Even factoring in my homelab spend I don't get any more itemizing than taking the standard deduction as a married individual making $85K, and I spent well close to $2000 on it last year.

zackelan · on July 12, 2017

> How is L2ARC not "true hybrid"?

I think what that may be referring to is that the ARC is in-RAM and obviously cleared on a reboot, so as a result L2ARC on an SSD is also not persistent. After a reboot, you have to allow the ARC to fill up, then as it evicts data from the L1ARC it's pushed to L2ARC. Until that happens the SSD is not used at all.

binarycrusader · on July 12, 2017

ARC is not necessarily cleared on reboot (if doing a "fast" reboot; that is, kernel reload); that's platform and implementation-dependent. Lookup "Persistent L2ARC".
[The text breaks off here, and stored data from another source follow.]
compound, symmetry, case, theory, remark, result, measured
NbRhNi₂, P4/mmm, -, PET-OMat-S (machine-learned potential), -, atomic volume 13.3 Å^3/atom, -
Fe₆GaTl, P4/mmm, -, WC, -, N(E) within ~0.2 eV of E_F 0.470 states/eV per atom; spin polarization around the Fermi energy -58.17 %; largest on-site spin moment 2.508 Bohr magnetons, -
LiMoPO, Pmma, -1.2% biaxial strain in the (100) plane, DFT (r2SCAN), -, a 5.889 Å; cell parameter along the b axis 3.068 Å; cell parameter along the c axis 6.208 Å; mass per unit volume 4.437 g/cm3; mean nearest-neighbor separation 2.048 Å; shortest bond length from P to its first coordination sphere 2.502 Å, -
AlVO₃, C2/m, magnetic moments in a 120° spiral, DFT (PBEsol), -, N(E) within ~0.4 eV of E_F 0.522 states/eV per atom; largest on-site spin moment 1.573 Bohr magnetons; energy relative to the ferromagnetically initialized solution 70.73 meV per V atom, -
Ag₅CoSn₂, R3m, -, PET-OMat-S (machine-learned potential), -, bulk modulus B_0 79 GPa, -
NbSiSe, P4/nmm, -, r2SCAN+rVV10, -, ΔH_f -0.76 eV per atom, -
Ti2Cu2GeSiSb2, P-4m2, -, r2SCAN+SOC, -, ΔH_f -0.28 eV per atom, -
PdInSn, R3m, -, PBEsol+DMFT, -, largest long-lived d-shell local moment in the paramagnetic state 0.000 Bohr magnetons; maximum equal-time d-shell moment 0.656 Bohr magnetons; quasiparticle mass enhancement 1/Z 1.006, -
cubic perovskite BaTiO₃, -, external pressure of 16 GPa, PET-OMat-S (machine-learned potential), -, atomic volume 12.1 Å^3/atom, BaTiO3 (Pm-3m) at ambient pressure: volume 13.61 Å³/atom (diffraction)
4H(b)-TaSe₂, -, -0.8% uniaxial deformation along [112̄0], rev-vdW-DF2, -, atomic volume 21.6 Å^3/atom, unstrained TaSe2 (P63/mmc): volume 21.75 Å³/atom (diffraction)
CdIn₂SiO₆, R3, +4.5% uniaxial deformation along [0001], DFT (r2SCAN), -, atomic volume 11.5 Å^3/atom, -
graphitic ZnO, -, -, DFT (PBEsol), -, atomic volume 11.4 Å^3/atom, ZnO (P63mc): volume 11.80 Å³/atom (diffraction)
Y₂Ni₃ZnGe₄, P4̄m2, external pressure of 12 GPa, hybrid DFT (HSE06), -, atomic volume 14.9 Å^3/atom, -
Cs2CaZn2S4, C2/m, -, DFT-LDA, -, m_h* (harmonic average over directions) 0.736 m0, -
ZrAgGe, P4/nmm, -, BLYP, -, N(E) within ~0.2 eV of E_F 0.455 states/eV per atom, -
SnZnSe₂, P6₃mc, -, r2SCAN+rVV10, -, average electron effective mass 0.39 m0, -
cubic ZrO2, Fm-3m, -, HSE12, -, computed energy gap 5.55 eV, "band gap 5.8 eV (cubic fluorite, indirect)"
Sc₂Bi₂Sb₂Te₉, Cm, external pressure of 2 GPa, r2SCAN+D3(BJ), -, atomic volume 31.1 Å^3/atom, -
MgNi₂Te₃, P6₃22, -1.6% equibiaxial strain in (0001), hybrid DFT (HSE06), -, computed energy gap 0.00 eV, -
C₅H₄N₂O₂, P2₁/m, -, rVV10, -, ΔH_f -0.36 eV per atom, -
Ti₄AlN₃ MAX phase, -, +5.4% shear deformation between [11̄00] and [112̄0], hybrid DFT (HSE06), -, computed energy gap 0.00 eV, "unstrained Ti4AlN3 (P63/mmc): band gap 0 eV (a metal, no gap)"
ordered Sc₀.₅Ga₀.₂₅Al₀.₂₅N, P4mm, -, hybrid DFT (HSE06), -, mass per unit volume 4.930 g/cm3; mean nearest-neighbor separation 2.033 Å; a 3.104 Å; cell parameter along the c axis 8.483 Å; average nearest-neighbor distance at the 6-coordinate Ga site 2.146 Å, -
NbWIrCu, Pmm2, -, DFT (r2SCAN), -, atomic volume 14.8 Å^3/atom, -
NpP, Pm3̄m, -, mBEEF, -, N(E) within ~0.2 eV of E_F 1.988 states/eV per atom; average band velocity magnitude at E_F 1.313 10⁵ m/s; spin polarization around the Fermi energy 97.43 %; largest on-site spin moment 3.953 Bohr magnetons, "NpP (NaCl type, Fm-3m): ordered moment 2.3 μB (for Np, larger of two moments in 3+3- structure)"
Pb₃SeSI₂, Cm, -, hybrid DFT (HSE06), -, ΔH_f -0.67 eV per atom, -
Sr2CuAuIn4, Amm2, -, DFT (r2SCAN), -, mass per unit volume 7.377 g/cm3; mean nearest-neighbor separation 2.888 Å; cell parameter along the b axis 4.530 Å; average nearest-neighbor distance at the 9-coordinate Cu site 2.968 Å, -
AuInGa₄Se₈, P4̄2m, -, DFT (PBEsol), -, bulk modulus B_0 40 GPa, -
CaGe₂O₅, P1̄, -2.25% equibiaxial strain in (001), DFT (r2SCAN), -, atomic volume 11.1 Å^3/atom, unstrained CaGe2O5 (P-1): volume 11.35 Å³/atom (diffraction)
Ba₂Hg₂AsSbF₂, P4mm, -, PET-MAD-S 1.6 (machine-learned potential), -, atomic volume 24.9 Å^3/atom, -
In₄Ga₂P₅As, P3m1, -, TM, -, average electron effective mass 0.06 m0, -
ordered Co₃Al₂.₅Ga₁.₅, Pm, "ordered, space group Pm, 75% unlike pairs", hybrid DFT (HSE06), doubtful: it includes the strain energy of another functional's geometry, ΔH_f -0.20 eV per atom, -
Ga₂Al₄P₃Sb₃, P4̄m2, -1.2% equibiaxial strain in (001), DFT (r2SCAN), doubtful, average electron effective mass 0.19 m0, -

cryptonector · on July 12, 2017

Perhaps "true hybrid" == RAM->SSD->HDD->tape, that is, warm-through-cold storage?

Whatever.

What would be really nice is raw SSD/storage access so that ZFS (or other FS) could manage all the wear leveling and bad block mappings.

nomel · on July 12, 2017

Wear leveling is a implementation detail of the medium that can and will change. It doesn't seem right to put that in the filesystem itself. If anything, I would think it should go into some 'generic <specific flash technology here>' device driver.

tw04 · on July 12, 2017

>. It doesn't seem right to put that in the filesystem itself

It absolutely belongs in the filesystem. When you're doing RAID of any type across the devices, you need that layer to manage the underlying media. A single device view will never appropriately manage wear leveling and garbage collection.

There's a reason companies like NetApp have been working with drive vendors to have more control over the underlying media:

http://www.samsung.com/us/labs/pdfs/2016-08-fms-multi-stream...

hvidgaard · on July 13, 2017

It's difficult problem to solve. If we do put it in the filesystem, we need some way for the filesystem to know how the NAND behaves. Otherwise the lowest common denominator dictates and nobody gain anything.

With this in mind, I don't see why the disk cannot handle this in the firmware. As long as there is enough free NAND on the drive, it can manage wear level and GC just fine assuming that it gets TRIM commands.

tw04 · on July 13, 2017

You've just described why we have storage appliances for high performance and enterprise workloads, and why the drive to standardize always swings back around to customized software and hardware.

cryptonector · on July 12, 2017

It belongs in the filesystem in exactly the same way that volume management belongs in the filesystem.

ZFS includes volume management, _naturally_. I say naturally, but that was a radical idea 15 years ago. Even now it's not universally accepted, but it's quite correct!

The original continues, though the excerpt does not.